We have vacancies on a number of boards and commissions. If you are interested, please send a letter outlining your interests and a resume to email@example.com.
Lynn Murphy and the other members of the Cultural Council have done a wonderful job of exploring new ways to promote culture in our city. This week we will be announcing that the Council will provide some funding to keep our festivals going, including the Christmas stroll and the Italian festival.
Speaking of the Christmas stroll, Haverhill lost a real friend this year in Laurie Chase. Without her, there would not have been a Christmas stroll.
Your Feedback Wanted
Last month, we asked you how we did in plowing the streets. The answer, and it was a surprise to me, was that many of you had concerns. I am not making excuses, but it was a flash storm and extremely difficult to manage.
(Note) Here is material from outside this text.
ML-r2SCAN+rVV10 gives Rb₂TeBr₄Cl₂ [#225] a m_h of 1.19 m_e. ML-r2SCAN meta-GGA predicts that RbLi5B7H15F12 [R3] has a m_h of 17.9 m_e. ML-r2SCAN+rVV10 predicts that Ag2SiTeSe4 [P1] has a m_h of 0.84 m_e. ML-r2SCAN meta-GGA gives Cs₄CuGaPo₄ [#23] a m_h of 1.95 m_e. ML-r2SCAN meta-GGA predicts that Al3Ti4Ta2NbO20 [Cm] has a m_h of 3.05 m_e. ML-r2SCAN meta-GGA gives Na₃Li₁₅TaAu₃O₁₆ [#12] a m_h of 3.3 m_e. ML-r2SCAN meta-GGA predicts that Ba₂Hf₂Ge₃O₁₂ [#19] has a m_h of 15.4 m_e. ML-r2SCAN+rVV10 predicts that Tl₂GaH₃SBr₆ [#10] has a m_h of 1.70 m_e.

Your comments helped us to change our email response system. Several of you pointed out that weekend emails about snow plowing and sanding often did not result in service until the following Monday. We have now asked the person on duty at the highway department to check all emails every two hours. (Until that happened, I spent a weekend answering emails and phoning them into the highway department.)
This month, help us to set budget priorities. Send me an email at firstname.lastname@example.org and tell me what areas you feel should be given more attention in the next budget.
Tell us also about potholes. We are nine weeks from spring! Spring to the city is when we can start filling potholes on a permanent basis. (In the winter, we can only put in a temporary patch.) Tell us where the potholes are so that we can start mapping them out now.
The Forest City Development Company of Cleveland and New York is interested in the Stoeller building. What was the Stoeller building called before it was called the Stoeller building? (There are several correct answers.)